▶ YOUR OBJECTIVE
According to the text on differences between student groupings, which year's students had a statistically significantly higher sense of belonging to the engineering community than any other group?

▶ TEXT PROVIDED
For each of the five factors of interest, we ran three analyses: (1) a 2 × 4 repeated measures ANOVA with student year and time predicting factor mean; (2) a 2 × 2 repeated measures ANOVA with gender and time predicting factor mean; and (3) a 2 × 4 repeated measures ANOVA with race and time predicting factor mean. Table 6 summarizes where significance was found in each of these analyses. As expected from the prior results of the matched t-tests, there is a significant main effect of time for nearly every factor. These analyses confirmed our hypotheses that there are variations in these relationships by student characteristics.

Table 6 Significant differences by student groupings, n = 186

Year in program

Table 7 summarizes the main effects of the 2 × 4 repeated measures ANOVA with student year and time predicting factor value. Analyses revealed two statistically significant main effects of students’ year in program: design self-efficacy (F(3,182) = 3.79, p = 0.0173) and sense of belonging to the engineering community (F(3,182) = 2.96, p = 0.0336).

Table 7 Main effects of student year, n = 186

Post hoc testing using Tukey’s HSD revealed the following differences in student responses. On design self-efficacy, fourth-year students had statistically significantly higher means than second- and first-year students; no other combination of student groups showed significance. Second-years, however, had a statistically significantly higher sense of belonging to the engineering community than any other group; again, no other combination of student groups showed significance.

The 2 × 4 repeated measures ANOVA with student year in program and time predicting factor value also revealed one significant interaction in belonging to the makerspace (F(3,182) = 6.67, p = 0.003). Follow-up one-way ANOVAs where the data file was split by student year revealed that only first-years experienced statistically significant gains in their sense of belonging to the makerspace. Table 8 details the pre- and post-means for each year, as well as the corresponding effect sizes for significant results.

Table 8 One-way ANOVAs, by student year, n = 186

Gender

Table 9 below summarizes the results of the 2 × 2 repeated measures ANOVA with gender and time predicting factor value. Analyses revealed a significant main effect of gender for design self-efficacy (F(1,184) = 9.73, p = 0.0021), innovation self-efficacy (F(1,184) = 5.19, p = 0.0239), and technology self-efficacy (F(1,184) = 10.12, p = 0.0017). Male students in the sample had higher mean scores for each form of self-efficacy. No additional post hoc testing was required for analysis by gender because there were only two categories of gender in university records.

Table 9 Main effects of gender, n = 186

The 2 × 2 repeated measures ANOVA with gender and time predicting factor value did not reveal any significant interactional effects. In other words, both male and female students demonstrated gains in self-efficacy over the semester, but the benefits were equal between groups; the gaps in self-efficacy between genders persisted.

▶ LISTED ENTRIES
Computed values

MgHgS2 (R-3m) by r2SCAN -> electron band mass 0.29 m_e
In3Ga2Al3N8 (Cmm2), Al_Ga^0 (site 1 of 2), 32-atom cell, from the pure elements by MACE-MPA-0 (machine-learned potential) -> formation energy E_f -1.8 eV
First-principles data

| Formula | Symmetry | Method | Incompressibility [GPa] | experimental value |
|---|---|---|---|---|
| hcp Ru | P63/mmc | GGA-PBE | 315 | bulk modulus = 321 GPa |
| ordered InTe0.5Se0.5 | R3m, #160 | PET-OMAD-S+D3(BJ) (machine-learned potential) | 33 | - |
| scandium indium oxide (ScIn3O6) | R3, #146 | GGA-PBE | 152 | - |
| zinc-blende hafnium(IV) carbide | - | LDA | 173 | HfC (B1 NaCl, Fm-3m): bulk modulus = 242 GPa (298 K) |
Calculated properties

LaSc2InN in P4/mmm | DFT-HSE06 (remark: doubtful: the cell and its end members may not have kept one structure) | formation energy referenced to the Pm-3m phases of Sc3InN and La3InN: 161.4 meV atom⁻¹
First-principles data

r2SCAN+rVV10 predicts that rhombohedral CaPd₃P₁₆F₄₈ (R3m) (remark: the magnetic order is undecided) has a net magnetic moment μ of 0.0 μ_B/atom.
r2SCAN+rVV10 predicts that orthorhombic Ra₂IrO₅ (Pnma) has a net magnetic moment μ of 0.0 μ_B/atom.
r2SCAN meta-GGA gives TmNi4In (F-43m) (remark: 4f moments left out) a net magnetic moment μ of 0.0 μ_B/atom.
r2SCAN meta-GGA predicts that Sc2NbN (Immm) has a net magnetic moment μ of 0.0 μ_B/atom.
HSE06 hybrid DFT predicts that Ga2GeS (I-42d) has a net magnetic moment μ of 0.0 μ_B/atom.
r2SCAN meta-GGA predicts that monoclinic MgSbO₂Cl (P2₁/m) has a net magnetic moment μ of 0.0 μ_B/atom.
r2SCAN+rVV10 gives La4ON2 (R-3m) (remark: the magnetic order is undecided) a net magnetic moment μ of 0.1 μ_B/atom.
r2SCAN meta-GGA predicts that tetragonal NpRhGa₅ (P4/mmm) has a net magnetic moment μ of 0.0 μ_B/atom.
r2SCAN meta-GGA predicts that tetragonal Sc₂TiN₃ (I4/mmm) has a net magnetic moment μ of 0.0 μ_B/atom.
r2SCANh gives tetragonal LuAg₁₆Ga₇Al₈S₃₂ (I4̄) a net magnetic moment μ of 0.0 μ_B/atom.
r2SCAN meta-GGA gives monoclinic TcAg₈Ge₇Si₈P₂₄ (Cm) a net magnetic moment μ of 0.0 μ_B/atom.
r2SCAN meta-GGA gives orthorhombic Co₇Ni₃ (Amm2) a net magnetic moment μ of 1.5 μ_B/atom.
DFT (PBEsol) gives A15 Cr₃Si a net magnetic moment μ of 0.0 μ_B/atom.
r2SCAN meta-GGA predicts that tetragonal NiIr₄ (I4/m) has a net magnetic moment μ of 0.2 μ_B/atom.
r2SCAN+rVV10 gives trigonal ordered CdTe₀.₈Se₀.₂ (P3m1) a net magnetic moment μ of 0.0 μ_B/atom.
r2SCAN meta-GGA gives orthorhombic Zr₂Ir₃Si₄ (Cmce) a net magnetic moment μ of 0.0 μ_B/atom.
r2SCAN meta-GGA predicts that monoclinic Ca₁₆AgSi₇O₃₂ (Cm) (remark: the magnetic order is undecided) has a net magnetic moment μ of 0.1 μ_B/atom.
r2SCAN+rVV10 predicts that hexagonal SnW₁₇Se₃₆ (P6̄m2) (remark: the magnetic order is undecided) has a net magnetic moment μ of 0.0 μ_B/atom.
r2SCAN meta-GGA predicts that cubic ScRuGa₃ (Pm3̄m) has a net magnetic moment μ of 0.0 μ_B/atom.
r2SCAN+rVV10 gives monoclinic BaBe(AsO₄)F (Cc) a net magnetic moment μ of 0.0 μ_B/atom.
r2SCAN+rVV10 gives orthorhombic ordered Rb₀.₅Na₂.₅Bi (Immm) a net magnetic moment μ of 0.0 μ_B/atom.
r2SCAN+rVV10 predicts that monoclinic Sb₃AsTe₆ (P2₁/m) has a net magnetic moment μ of 0.0 μ_B/atom.
r2SCANh predicts that trigonal LaMnSbO₆ (P312) has a net magnetic moment μ of 0.0 μ_B/atom.
r2SCAN+rVV10 predicts that orthorhombic CdBi₂ (Pnnm) has a net magnetic moment μ of 0.0 μ_B/atom.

▶ TASK SOLUTION
Second-year students.